Automatic modulation classification plays an essential role in cognitive communication systems. Traditional automatic modulation classification approaches are primarily developed under Gaussian noise assumptions. Nevertheless, recent empirical studies show that the impulsive noise has emerged in numerous wireless communication systems. The bursty nature of impulsive noise fundamentally challenges the applicability of traditional automatic modulation classification approaches. In order to accurately identify the modulation schemes in impulsive noise environment, in this paper, we propose a novel modulation classification approach through using hyperbolic-tangent cyclic spectrum and multi-branch attention shuffle neural networks.
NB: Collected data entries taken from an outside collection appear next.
Computed values

K3ZnF6 in P-1, +3% equibiaxial strain in (001)
functional: HSE03
remark: doubtful: a missing or small moment may come from starting with too little spin, or none
calculated band-gap energy: 0.00 eV

Ra2Zn4AsP3 in Amm2
functional: HSE06
calculated band-gap energy: 0.63 eV

SrCaSn2Te4 in P2/m
functional: DD-PBE0
calculated band-gap energy: 1.50 eV

TiSi4C5 in P3m1
functional: HSE06
calculated band-gap energy: 1.68 eV

BaMgOPo in P63mc
functional: HSE06
calculated band-gap energy: 2.53 eV

PdAg in Pm-3m
functional: HSE06
calculated band-gap energy: 0.00 eV

Ti5Ga in Cmmm, uniaxially strained by +3% along [001]
functional: r2SCAN
calculated band-gap energy: 0.00 eV

CdThBr6 in C2/m
functional: HSE06+D3(BJ)
calculated band-gap energy: 4.06 eV

SiGe in P3m1, +4.5% biaxial strain in the (0001) plane, other dimensions held
functional: LAK
calculated band-gap energy: 0.55 eV
lab value: Si0.5Ge0.5 (alloy, amorphous): optical gap = 1.43 eV (film, hydrogenated a-Si,Ge:H, about 50 at.% Ge, magnetron sputtered, Tauc plot)

ordered Mg0.5Zn0.5O in P4/nmm
functional: r2SCAN
calculated band-gap energy: 2.69 eV
lab value: Mg0.5Zn0.5O (alloy): band gap = 4.5 eV (film)

CaZr2Ag2 in I4/mmm, at the lattice parameters of CaZr2Pt2
functional: HISS
calculated band-gap energy: 0.00 eV

TaSi4C5 in Cm
functional: HSE06
calculated band-gap energy: 0.00 eV

KNaSn2Cl6 in R3
functional: HSE06
calculated band-gap energy: 4.13 eV

SrMo2SiGeC in P4mm
functional: PBEsol+DMFT
calculated band-gap energy: 0.00 eV

ordered Ga0.4Al0.6P in I-4m2
functional: HISS
calculated band-gap energy: 2.53 eV

ZnZrPbO5 in P-1
functional: HSE06
calculated band-gap energy: 2.71 eV

ZnAlPS in R3m
functional: PBEsol
calculated band-gap energy: 1.97 eV

AuMgBi in F-43m, at 3 GPa
functional: PBEsol
calculated band-gap energy: 0.00 eV

BaPbTe2 in R3m
functional: SCAN
calculated band-gap energy: 1.62 eV

β-cristobalite SiO2 in I-42d, strained +3% in shear between [110] and [001]
functional: HSE06
calculated band-gap energy: 7.54 eV
lab value: unstrained SiO2 (phase not stated): band gap = 9.0 eV (indirect)

half-Heusler ScRhTe, +2.25% biaxial (001) strain at constant perpendicular cell length
functional: rev-vdW-DF2
calculated band-gap energy: 0.00 eV

Ba2Cu2STeSe in Cm, +2% biaxial strain in the (001) plane
functional: LDA
calculated band-gap energy: 0.80 eV

ZrCuIn in F-43m, at the lattice parameters of ZrAuIn
functional: HSEsol
calculated band-gap energy: 0.00 eV

RbYS2 in R3m
functional: DD-RSH-CAM
calculated band-gap energy: 4.12 eV
lab value: RbYS2 (R-3m): band gap = 4.04 eV (doped, band edge in photoluminescence excitation)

First, based on the designed hyperbolic-tangent autocorrelation function, hyperbolic-tangent cyclic spectrum is proposed to effectively suppress impulsive noise and extract the discriminating features. Then, based on the hyperbolic-tangent cyclic spectrum, a novel deep shuffle neural network is proposed as a classifier to perform the modulation classification through multi-branch attention mechanism to reweight all features. Both numerical and real-data experimental results demonstrate that the proposed algorithm can correctly classify modulation schemes with high accuracy and robustness in impulsive noise.